[Date Prev][Date Next] [Chronological] [Thread] [Top]

Re: OpenLDAP system architecture?



On Thu, 2008-01-24 at 15:08 -0800, Howard Chu wrote:

> In my experience, 4 million objects (at around 3KB per entry) is near the 
> limit of what will fit into 16GB of RAM. Sounds like you need a server with 
> more than 16GB if you want to keep growing and not be waiting on disks.

I was going through the caching discussion in section 19.4 at
<http://www.openldap.org/doc/admin24/tuning.html#Performance%20Factors>,
which talks about how much RAM to devote to what type of cache, but it
had not occurred to me to try to just throw the whole thing (of this
size) into RAM and be done with it.

> The single-master constraints on OpenLDAP were never about performance. Even 
> with OpenLDAP 2.2 the concurrent read/write rates for back-bdb are faster than 
> any other directory server. It's always been about data consistency, and the 
> fact that it's so easy to lose it in a multi-master setup.

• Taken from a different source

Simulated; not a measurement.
{"material": "amorphous Hf₃₁Al₂₈Ta₂₁Si₂₀ oxide", "family": "amorphous high-κ oxides", "design": {"base": "Hf", "second": "Si", "second_percent": 20, "third": "Al", "third_percent": 28, "fourth": "Ta", "fourth_percent": 21, "nitrogen": 0}, "nominal_atomic_percent": {"Al": 9.44, "Hf": 10.46, "O": 66.27, "Si": 6.75, "Ta": 7.08}, "method": "One cell of this glass, which learned potentials quenched from the melt and DFT then relaxed. One cell's values scatter about the glass's. Springs kept the hot anions from pairing. So fast a quench leaves more disorder than a real glass has, and the composition may really crystallise or unmix. VASP then calculated the cells in r²SCAN+rVV10 at one k-point, without spin. A cell counts as relaxed if no force is over 0.15 eV/Å. A learned potential proposes how the ions follow a strain or a field, and directions in which it slides are pinned. That can leave one cell's modulus a fifth too high. The moduli are Voigt's averages, an upper bound. Neighbours are counted within 1.32 times the cation's usual distance to its three nearest anions, and their means are over the cations. The mean bond length averages each kind of bond's median. The formation energy is from the elements' crystals and molecules, whose runs had their own cutoff and k-meshes, with no correction. The electrons' responses are plain r²SCAN's. The spectrum is of independent electrons on a finer mesh, with the empty bands raised by HSE06's shift. Tauc's line is fitted where α is 30,000 to 200,000 per cm, and no gap is given where it ends well below the cells' lowest transitions. The index is at 633 nm, from ε∞ in a finite field, with that spectrum's dispersion.", "check_against_measurements": {"summary": "Against measurements on dense films and bulk glasses of oxides and oxynitrides, this method's mean error, and its root-mean-square error in a change, were: density 1% low and 5% (45 cases); Young's modulus 18% low and 21% (29 cases); index 1% high and 3% (34 cases); dielectric constant κ 3% low and 37% (76 cases); Tauc gap 13% low and 23% (31 cases, and 1 with no value). Over amorphous materials of all sorts, they were 1% high and 2% for 50 bond lengths, and 1% high and 13% for 53 coordination numbers. No formation energy or thermal conductivity was compared.", "properties": {"density": {"bar": "met", "least_change_taken_as_resolved": "12%"}, "Young's modulus": {"bar": "missed, with an error in a change of 21% (23% among films), against a bar of 11% and 64% for predicting no change", "least_change_taken_as_resolved": "26%"}, "refractive index": {"bar": "missed, with an error in a change of 4.1% among films, against a bar of 3.5% and 19% for predicting no change", "least_change_taken_as_resolved": "7%"}, "dielectric constant κ": {"bar": "missed, with an error in a change of 37% (45% among films), against a bar of 15% and 90% for predicting no change", "least_change_taken_as_resolved": "57%"}, "Tauc gap": {"bar": "missed, with an error in a change of 23%, against a bar of 9% and 39% for predicting no change", "least_change_taken_as_resolved": "26%"}, "mean bond length": {"bar": "missed, with an error in a change of 2.7% among films, against a bar of 2% and 22% for predicting no change", "least_change_taken_as_resolved": "4%"}, "mean coordination number": {"bar": "missed, with an error in a change of 13% (15% among films), against a bar of 10% and 69% for predicting no change", "least_change_taken_as_resolved": "17%"}}}, "atoms_in_the_cell": {"Al": 9, "Hf": 11, "O": 65, "Si": 6, "Ta": 7}, "density_g_per_cm3": 6.29, "youngs_modulus_gpa": 121.811, "mean_coordination": 5.424, "mean_bond_length_angstrom": 1.948, "formation_energy_ev_per_atom": -3.296, "static_dielectric_constant": 12.937, "refractive_index": 1.879, "tauc_gap_ev": 5.508, "bulk_modulus_gpa": 96.634, "shear_modulus_gpa": 47.217, "electronic_dielectric_constant": 3.441, "hse06_gap_between_levels_at_gamma_ev": 5.686, "failures": [], "structure_from_the_learned_potential": {"cubic_cell_side_angstrom": 10.747, "positions_angstrom": {"Al": [[6.462, 9.952, 0.193], [9.517, 6.987, 6.513], [6.879, 1.677, 8.694], [3.728, 6.16, 1.266], [4.066, 9.348, 4.675], [5.058, 7.922, 9.402], [3.754, 6.777, 3.802], [8.604, 4.858, 7.943], [10.237, 3.909, 6.075]], "Hf": [[10.186, 2.002, 0.56], [3.362, 9.563, 1.305], [6.083, 4.33, 3.341], [0.332, 9.11, 0.757], [8.844, 10.483, 2.623], [5.898, 0.775, 3.601], [5.707, 2.068, 0.558], [2.178, 3.253, 4.665], [5.858, 4.97, 9.63], [0.595, 8.579, 3.928], [2.572, 1.377, 10.011]], "O": [[8.493, 1.27, 8.405], [4.051, 0.723, 0.591], [0.607, 6.79, 2.894], [2.571, 5.46, 4.121], [9.065, 6.653, 8.205], [10.579, 0.957, 6.876], [5.991, 2.672, 4.848], [7.309, 9.276, 3.446], [3.832, 3.207, 0.332], [3.606, 7.635, 2.195], [5.808, 1.575, 7.284], [10.169, 4.036, 0.85], [1.378, 1.486, 4.863], [8.107, 4.923, 9.728], [6.515, 6.882, 9.207], [5.678, 9.281, 8.245], [2.358, 3.019, 8.737], [2.707, 6.33, 6.638], [7.727, 8.846, 10.552], [3.454, 7.855, 8.634], [6.025, 2.966, 9.52], [9.84, 1.7, 2.597], [8.138, 3.729, 2.924], [10.16, 7.814, 10.333], [4.525, 4.704, 8.033], [4.636, 5.504, 2.683], [3.085, 2.907, 2.939], [9.483, 2.75, 5.083], [5.098, 7.798, 4.588], [1.069, 8.075, 8.278], [4.472, 6.198, 10.471], [7.237, 6.155, 3.402], [8.371, 6.34, 0.997], [1.59, 9.484, 2.403], [8.185, 2.482, 0.401], [9.784, 3.405, 7.781], [2.221, 4.998, 1.568], [6.758, 0.226, 1.661], [1.191, 4.103, 6.352], [0.178, 1.603, 9.426], [3.446, 0.486, 8.415], [5.588, 2.436, 2.529], [6.335, 4.319, 0.943], [9.863, 8.769, 2.444], [4.998, 8.94, 0.141], [9.787, 10.71, 0.78], [5.591, 5.103, 5.216], [2.644, 8.111, 4.529], [1.795, 10.393, 10.743], [1.92, 5.716, 9.124], [9.233, 5.285, 6.212], [3.588, 3.38, 6.164], [6.292, 0.578, 9.908], [1.243, 9.765, 5.738], [7.861, 1.161, 3.892], [6.997, 4.234, 7.501], [5.263, 10.613, 5.342], [4.265, 10.201, 3.086], [1.507, 2.376, 0.869], [3.604, 9.318, 6.443], [0.282, 7.486, 5.769], [10.127, 10.412, 4.367], [0.583, 4.098, 3.587], [2.046, 7.826, 0.152], [8.165, 7.805, 5.754]], "Si": [[2.08, 7.333, 9.362], [9.962, 1.773, 8.121], [2.673, 3.345, 1.461], [1.336, 5.406, 3.042], [0.403, 0.369, 5.484], [8.876, 2.452, 3.67]], "Ta": [[8.427, 7.2, 10.053], [4.82, 10.604, 7.346], [5.523, 3.673, 6.402], [2.1, 8.051, 6.658], [2.59, 4.531, 7.745], [6.995, 7.685, 4.335], [8.365, 4.415, 0.947]]}}, "structure_relaxed_by_dft": {"cubic_cell_side_angstrom": 10.732, "positions_angstrom": {"Al": [[6.445, 9.944, 0.184], [9.505, 6.983, 6.501], [6.877, 1.685, 8.673], [3.675, 6.195, 1.249], [4.069, 9.331, 4.677], [5.03, 7.897, 9.399], [3.751, 6.765, 3.799], [8.598, 4.853, 7.939], [10.223, 3.899, 6.072]], "Hf": [[10.188, 1.997, 0.579], [3.354, 9.574, 1.324], [6.058, 4.329, 3.309], [0.321, 9.067, 0.78], [8.83, 10.462, 2.625], [5.886, 0.792, 3.606], [5.685, 2.064, 0.55], [2.183, 3.26, 4.647], [5.83, 4.964, 9.651], [0.598, 8.571, 3.94], [2.518, 1.329, 9.959]], "O": [[8.48, 1.246, 8.37], [4.01, 0.755, 0.575], [0.617, 6.798, 2.876], [2.562, 5.449, 4.108], [9.046, 6.649, 8.191], [10.592, 0.961, 6.871], [5.974, 2.672, 4.827], [7.28, 9.267, 3.422], [3.882, 3.282, 0.33], [3.606, 7.655, 2.206], [5.791, 1.597, 7.274], [10.181, 4.037, 0.883], [1.397, 1.486, 4.848], [8.098, 4.917, 9.719], [6.497, 6.864, 9.198], [5.673, 9.24, 8.24], [2.35, 2.993, 8.728], [2.726, 6.299, 6.625], [7.714, 8.843, 10.546], [3.422, 7.845, 8.62], [6.052, 2.975, 9.511], [9.827, 1.702, 2.599], [8.114, 3.712, 2.926], [10.152, 7.787, 10.312], [4.527, 4.677, 8.032], [4.607, 5.505, 2.653], [3.084, 2.914, 2.922], [9.463, 2.734, 5.097], [5.089, 7.786, 4.585], [1.042, 8.038, 8.264], [4.449, 6.229, 10.45], [7.223, 6.144, 3.356], [8.359, 6.338, 0.994], [1.59, 9.463, 2.405], [8.206, 2.485, 0.379], [9.779, 3.399, 7.787], [2.202, 5.0, 1.557], [6.726, 0.242, 1.643], [1.19, 4.091, 6.344], [0.182, 1.575, 9.42], [3.426, 0.456, 8.387], [5.579, 2.437, 2.513], [6.339, 4.324, 0.962], [9.836, 8.743, 2.466], [4.974, 8.946, 0.137], [9.784, 10.687, 0.796], [5.59, 5.116, 5.196], [2.645, 8.093, 4.536], [1.777, 10.338, 10.72], [1.898, 5.68, 9.11], [9.228, 5.279, 6.21], [3.582, 3.386, 6.146], [6.266, 0.577, 9.869], [1.259, 9.748, 5.733], [7.85, 1.15, 3.89], [7.006, 4.228, 7.476], [5.273, 10.596, 5.347], [4.248, 10.21, 3.099], [1.53, 2.377, 0.847], [3.616, 9.299, 6.44], [0.291, 7.466, 5.762], [10.124, 10.406, 4.362], [0.564, 4.097, 3.598], [2.042, 7.772, 0.173], [8.156, 7.791, 5.73]], "Si": [[2.05, 7.299, 9.356], [9.952, 1.764, 8.112], [2.696, 3.357, 1.432], [1.32, 5.399, 3.028], [0.419, 0.371, 5.475], [8.86, 2.446, 3.678]], "Ta": [[8.406, 7.191, 10.033], [4.832, 10.582, 7.344], [5.524, 3.678, 6.391], [2.116, 8.026, 6.666], [2.588, 4.507, 7.729], [6.983, 7.664, 4.31], [8.37, 4.409, 0.953]]}}, "run_times": ["melt and quench on the learned potential PET-MAD-S 1.6 (with VASP's single points, to correct its pressure), 6 runs (98 to 103 atoms): 5,351 to 8,874 s each on 4 vCPUs (AMD EPYC).", "r²SCAN+rVV10 relaxation in VASP, 6 runs (98 to 103 atoms): 341 to 1,074 s each on 16 vCPUs (AMD EPYC, Intel Xeon).", "r²SCAN response to a field in VASP, 4 runs (98 atoms): 947 to 2,157 s each on 16 vCPUs (AMD EPYC, Intel Xeon).", "r²SCAN+rVV10 force constants in VASP, 4 runs (98 atoms): 377 to 840 s each on 16 vCPUs (AMD EPYC, Intel Xeon).", "r²SCAN+rVV10 elastic constants in VASP, 6 runs (98 to 103 atoms): 811 to 1,548 s each on 16 vCPUs (AMD EPYC, Intel Xeon).", "HSE06 levels in VASP, 4 runs (98 atoms): 159 to 214 s each on 16 vCPUs (AMD EPYC, Intel Xeon).", "r²SCAN optical spectrum in VASP, 4 runs (98 atoms): 332 to 738 s each on 16 vCPUs (AMD EPYC, Intel Xeon).", "r²SCAN response to a field in VASP (again, by damped steps, as the Born charges had missed their sum rule) (98 atoms): 1,974 s on 16 vCPUs (AMD EPYC)."]}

I wasn't concerned so much about single-master versus multi-master.  I
was thinking more about the issue where a very read-intensive
environment did not mix well with an environment where a lot of writes
were also occurring directly to the system, but where bulk writes from
slurpd (at the time) would be handled relatively efficiently while also
handling high read intensity.

Thus the reason for ensuring that all updates went directly and only to
the master, the master was replicated out to the slaves via slurpd, and
the slaves only handled reads.


Of course, the modern architecture doesn't use slurpd, I was just
wondering if it might make more sense from a scalability perspective to
have a similar data flow architecture.

> You've been brainwashed by all the marketing lies other LDAP vendors tell 
> about multi-master replication. Multi-master has no relation to performance.

Again, I wasn't looking at single-master versus multi-master.  If I gave
that impression, I'm sorry.
 
> It's only about fault tolerance and high availability. No matter whether you 
> choose a single-master or a multi-master setup, with the same number of 
> machines, the same number of writes must be propagated to all servers, so the 
> overall performance will be the same.

I'm confused.

So there's no performance benefit to doing bulk writes via syncrepl to
the slaves as opposed to individual writes to the master(s) via ldapadd?
Then why have syncrepl at all and instead just have everything handled
by ldapadd?

I understand the consistency argument for single-master versus
multi-master, I'm just trying to find a way to partition the problem
space for performance reasons, in addition to any consistency reasons.

> That's a pointless question. The right question is - how fast do you need it 
> to be? What load are you experiencing now, what constitutes a noticeable 
> delay, and how often do you see those?

Good questions, but I'm not sure I've got the answers.  I know that our
OpenLDAP directory system is going to be used as a critical component of
a campus-wide authentication system, and the target for the
authentication system is to handle at least hundreds of authentications
per second.  Problem is, I don't know what that translates to in terms
of numbers of OpenLDAP operations per second, and what the mix of reads
are relative to the writes.

And the authentication system is just one of the many consumers of data
from the OpenLDAP system.


So, at the very least, I would be surprised if the OpenLDAP system
didn't have to handle at least thousands of read operations per second,
and at peak it may also have to handle thousands of write operations per
second -- a single student might potentially have dozens or a hundred or
more data elements to be written or updated, and then they may be
registering for a half-dozen classes or more at once, and each class
might have hundreds of data elements that might also need to be updated.
The domino effect of a single high-level entity being added or modified
could potentially result in hundreds or thousands of smaller operations
that need to be done as a result.


But right now, I'm just guessing.

I haven't actually seen the systems yet, and I don't know what the
schemas look like, so I can only speak from my limited experience with
OpenLDAP in the past and places where relatively simple uses could
result in dozens of data elements for a single entity, and I don't know
how OpenLDAP handles those kinds of things internally.

> > Is CPU more important, or RAM, or disk space/latency?
> 
> If you have enough RAM, disk latency shouldn't be a problem. Disk space is so 
> cheap today that it should never be a problem. CPU, well, that depends on your 
> performance target.

I'm not so worried about disk space per se.  I would be more concerned
about disk latency and throughput being potential bottlenecks.

> Generally I like the idea of having compact/simple slapd configs spread all 
> over. With the old slapd.conf that would have been rather painful to 
> administer though. Also in general, more moving parts means more things that 
> can break.

Much appreciated.  Thanks!

-- 
Brad Knowles <b.knowles@its.utexas.edu>
Sr. System Administrator, UT Austin ITS-Unix
COM 24 | 5-9342